On 07/15/2010 03:22 PM, Miguel Di Ciurcio Filho wrote:
Hello,

This is a prototype suggestion. I mostly copied and pasted the code from
net/dump.c into net.c and made some adjustments. There is no command line
parsing involved yet, just the internals and small changes in net/tap.c and
net/slirp.c do make the thing work.

In my tests, using tap as backend, e1000 as a guest device and running iperf 
from
guest to host, the overhead of dumping the traffic caused a loss of around 30%
of performance.

I opened the dumped files in wireshark and they looked fine. When using slirp
all requests were dumped fine too.

A less invasive way to do this would be to chain netdev devices.

Basically:

-netdev tap,fd=X,id=foo
-netdev dump,file=foo.pcap,netdev=foo,id=bar
-net nic,model=virtio,netdev=bar
Is this really less invasive?  It breaks the simple 1:1 relationship
between NIC and network backend.  All the code dealing with
VLANClientState member peer needs to be touched.  For instance, this is
the code to connect peers, in qemu_new_net_client():

         if (peer) {
             assert(!peer->peer);
             vc->peer = peer;
             peer->peer = vc;
         }

The peering code should all disappear. I thought that's the whole point of this exercise?

I think the main advantage is we avoid adding special logic to handle dumping. If we never have a case like this again, then perhaps it doesn't matter.

Possibly worth it if we had a number of different things we want to
insert between the end points, but I don't see that right now.

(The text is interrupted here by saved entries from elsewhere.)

Ge 4.143 -2.423 -7.215
Ge 8.35 -2.426 -7.223
Ge 2.074 1.18 -7.185
Te 4.186 -7.219 -5.683
Te 2.104 -3.626 -5.699
Te 6.3 -3.592 -5.687
Te 4.184 0.004 -5.662
Te 8.476 -0.026 -5.635
Te 6.392 3.636 -5.552
Ge 1.977 -8.376 -3.765
Ge 0.001 -4.811 -3.653
Ge 4.177 -4.84 -3.684
Ge 2.071 -1.211 -3.654
Ge 10.405 6.001 -3.681
Ge 6.194 -1.241 -3.611
Te 0.032 -2.386 -2.125
Te 2.093 1.198 -2.133

A periodic cell (Ge25PtTe25, charge +1, net moment 1 μB), relaxed in DD-RSH-CAM:
51
Lattice="0 0 -10.8076 10.4285 6.0209 -3.6025 0 -12.0418 -3.6025" pbc="T T T"
Ge 8.356 -4.781 -14.477
Ge 10.426 -1.209 -14.447
Te 2.079 -5.962 -12.989
Te 6.336 -6.001 -12.987
Te 0.086 -9.563 -12.917
Te 4.229 -2.42 -12.915
Te 8.429 -2.34 -12.87
Te 6.277 1.129 -12.916
Te 8.596 4.956 -12.653
Ge 4.04 -7.166 -11.015
Ge 6.303 -3.668 -10.911
Ge 1.997 -3.533 -10.94
Ge 8.316 -0.052 -10.891
Ge 4.168 -0.025 -10.903
Ge 6.281 3.62 -10.925
Ge 0.027 0.014 -10.77
Te 4.209 -4.807 -9.392
Te 8.44 -4.798 -9.362
Te 6.31 -1.25 -9.386
Te 4.227 2.438 -9.409
Te 8.406 2.459 -9.382
Te 2.138 -8.355 -9.338
Te 0.045 -4.729 -9.322
Te 2.19 -1.171 -9.315
Ge 8.361 4.822 -7.452
Ge 6.247 1.057 -7.412
Ge 0.004 -9.631 -7.292
Ge 5.89 -5.872 -7.305
Ge 8.374 -2.536 -7.339
Ge 0.042 -2.427 -7.27
Ge 2.127 1.225 -7.253
Ge 10.41 1.265 -7.309
Ge 2.008 -6.018 -7.231
Ge 4.171 -2.419 -7.244
Te 6.223 3.591 -6.183
Te 8.375 0.016 -5.79
Te 0.023 -7.177 -5.711
Te 4.119 -7.179 -5.709
Te 2.192 -3.578 -5.666
Te 6.359 -3.624 -5.718
Te 4.264 -0.001 -5.738
Te 0.118 0.061 -5.693
Pt 7.357 4.245 -3.979
Ge 2.064 -8.426 -3.699
Ge 4.117 -4.82 -3.686
Ge 2.098 -1.211 -3.689
Ge 8.291 2.011 -3.704
Ge 6.223 -1.281 -3.629
Ge 4.173 2.403 -3.634
Te 0.071 -2.339 -2.156
Te 2.163 1.243 -2.131

A periodic cell (Ge25PtTe25, charge +3, net moment 1 μB), relaxed in DD-RSH-CAM:
51
Lattice="0 0 -10.8076 10.4285 6.0209 -3.6025 0 -12.0418 -3.6025" pbc="T T T"
Ge 8.46 -4.726 -14.555
Ge 8.348 2.337 -14.364
Te 2.118 -6.028 -12.969
Te 8.367 -2.393 -12.951
Te 0.026 -9.67 -12.923
Te 6.287 -6.051 -12.901
Te 4.201 -2.45 -12.928
Te 6.277 1.186 -12.885
Te 8.395 4.808 -12.887
Ge 4.193 -6.713 -11.247
Ge 6.293 -3.547 -10.869
Ge 4.165 -0.151 -10.939
Ge 8.309 0.005 -10.864
Ge 6.251 3.608 -10.932
Ge 0.01 -7.228 -10.828
Ge 8.332 -7.209 -10.837
Ge 2.024 -3.622 -10.835
Ge 10.4 -3.645 -10.82
Pt 4.35 -9.041 -10.673
Te 4.135 2.342 -9.602
Te 0.062 -4.859 -9.267
Te 8.364 -4.818 -9.29
Te 4.231 -4.744 -9.346
Te 2.133 -1.24 -9.323
Te 6.271 -1.19 -9.332
Te 10.403 -1.214 -9.329
Te 8.345 2.384 -9.277
Te 2.078 -8.517 -9.201
Te 10.419 5.976 -9.238
Ge 10.343 1.261 -7.313
Ge 4.134 -9.646 -7.216
Ge 2.034 -6.059 -7.219
Ge 6.27 -6.045 -7.188
Ge 0.004 -2.424 -7.192
Ge 4.157 -2.361 -7.204
Ge 8.354 -2.409 -7.202
Ge 2.024 1.169 -7.159
Ge 6.428 1.264 -7.224
Te 4.195 -7.236 -5.667
Te 2.13 -3.643 -5.689
Te 6.3 -3.618 -5.652
Te 4.2 0.031 -5.66
Te 8.464 -0.027 -5.633
Te 6.442 3.584 -5.518
Ge 2.053 -8.41 -3.791
Ge 4.197 -4.808 -3.709
Ge 2.089 -1.214 -3.686
Ge 10.403 5.985 -3.664
Ge 6.205 -1.229 -3.637
Te 0.037 -2.399 -2.162
Te 2.084 1.17 -2.122

A periodic cell (Ge25PtTe25), relaxed in HSE06:
51
Lattice="0 0 -10.8076 10.4285 6.0209 -3.6025 0 -12.0418 -3.6025" pbc="T T T"
Te 8.491 -7.135 -16.286
Ge 8.349 -4.772 -14.447
Ge 10.42 6.011 -14.38
Te 2.079 -5.959 -12.988
Te 6.302 -5.995 -12.982
Te 4.223 -2.397 -12.96
Te 0.059 -9.583 -12.915
Te 8.408 -2.347 -12.922
Te 6.261 1.203 -12.916
Ge 4.025 -7.154 -10.996
Ge 0 -7.215 -10.855
Ge 6.27 -3.666 -10.911
Ge 2.053 -3.592 -10.873
Ge 4.154 -0.018 -10.867
Ge 8.327 -0.025 -10.872
Ge 6.253 3.607 -10.935
Te 2.104 -8.382 -9.373
Te 4.21 -4.813 -9.39
Te 8.417 -4.761 -9.373
Te 6.304 -1.245 -9.387
Te 4.196 2.415 -9.363
Te 8.39 2.43 -9.379
Te 0.099 -4.778 -9.282
Te 2.161 -1.183 -9.313
Ge 6.244 1.039 -7.389
Ge 0.022 -9.632 -7.288
Ge 2.046 -6.015 -7.27
Ge 6.056 -5.952 -7.281
Ge 8.344 -2.454 -7.275
Ge 4.183 -2.42 -7.251
Ge 2.088 1.202 -7.28
Ge 10.386 1.243 -7.305
Ge 8.306 4.793 -7.259
Ge 0.046 -2.423 -7.242
Te 6.084 3.507 -6.063
Te 0.046 -7.187 -5.75
Te 4.224 -0.013 -5.767
Te 8.363 0.024 -5.79
Te 4.188 -7.229 -5.718
Te 2.175 -3.597 -5.714
Te 6.344 -3.554 -5.687
Te 0.078 0.046 -5.709
Pt 7.773 4.438 -4.369
Ge 2.069 -8.44 -3.659
Ge 4.149 -4.828 -3.67
Ge 6.239 -1.259 -3.674
Ge 2.094 -1.183 -3.685
Ge 8.312 2.138 -3.676
Ge 4.162 2.398 -3.632
Te 0.08 -2.372 -2.163
Te 2.125 1.225 -2.123

A periodic cell (Ge25PtTe25), relaxed in DD-RSH-CAM:
51
Lattice="0 0 -10.8076 10.4285 6.0209 -3.6025 0 -12.0418 -3.6025" pbc="T T T"
Ge 8.372 -4.775 -14.481
Te 2.071 -5.969 -12.985
Te 6.328 -6.001 -12.987
Te 0.065 -9.586 -12.911
Te 4.213 -2.415 -12.934
Te 8.423 -2.341 -12.888
Te 6.283 1.138 -12.918
Te 8.564 4.941 -12.636
Ge 4.056 -7.167 -11.006
Ge 6.292 -3.661 -10.901
Ge 2.006 -3.548 -10.919
Ge 4.173 -0.017 -10.894
Ge 8.322 -0.042 -10.896
Ge 6.305 3.636 -10.926
Ge 0.018 -7.207 -10.841
Ge 0.006 -0.002 -10.764
Te 2.141 -8.374 -9.353
Te 4.166 -4.804 -9.408
Te 8.415 -4.809 -9.373
Te 6.299 -1.251 -9.384
Te 4.219 2.43 -9.39
Te 8.398 2.453 -9.385
Te 0.071 -4.759 -9.281
Te 2.166 -1.179 -9.31
Ge 8.379 4.829 -7.46
Ge 6.257 1.064 -7.404
Ge -0.001 -9.636 -7.282
Ge 5.93 -5.832 -7.326
Ge 8.364 -2.515 -7.314
Ge 0.057 -2.41 -7.275
Ge 2.146 1.232 -7.286
Ge 10.411 1.245 -7.301
Ge 2.026 -6.011 -7.245
Ge 4.197 -2.407 -7.237
Te 6.232 3.591 -6.186
Te 4.252 0.015 -5.751
Te 8.357 -0.019 -5.805
Te 0.018 -7.193 -5.73
Te 4.127 -7.173 -5.713
Te 2.185 -3.585 -5.683
Te 6.346 -3.585 -5.674
Te 0.113 0.062 -5.73
Pt 7.284 4.206 -3.931
Ge 2.078 -8.43 -3.688
Ge 4.133 -4.822 -3.689
Ge 2.092 -1.214 -3.681
Ge 8.345 2.03 -3.726
Ge 6.245 -1.265 -3.64
Ge 4.2 2.423 -3.62
Te 0.049 -2.361 -2.168
Te 2.153 1.238 -2.138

I think this has some clear advantages to this architecturally.  From
a user perspective, the only loss is that you have to add the dump
device at startup (you can still enable/disable capture dynamically).
I don't like this restriction at all.

I don't either but I don't think it's a deal breaker. I'm really open to either approach but I just wanted to make sure this one was considered.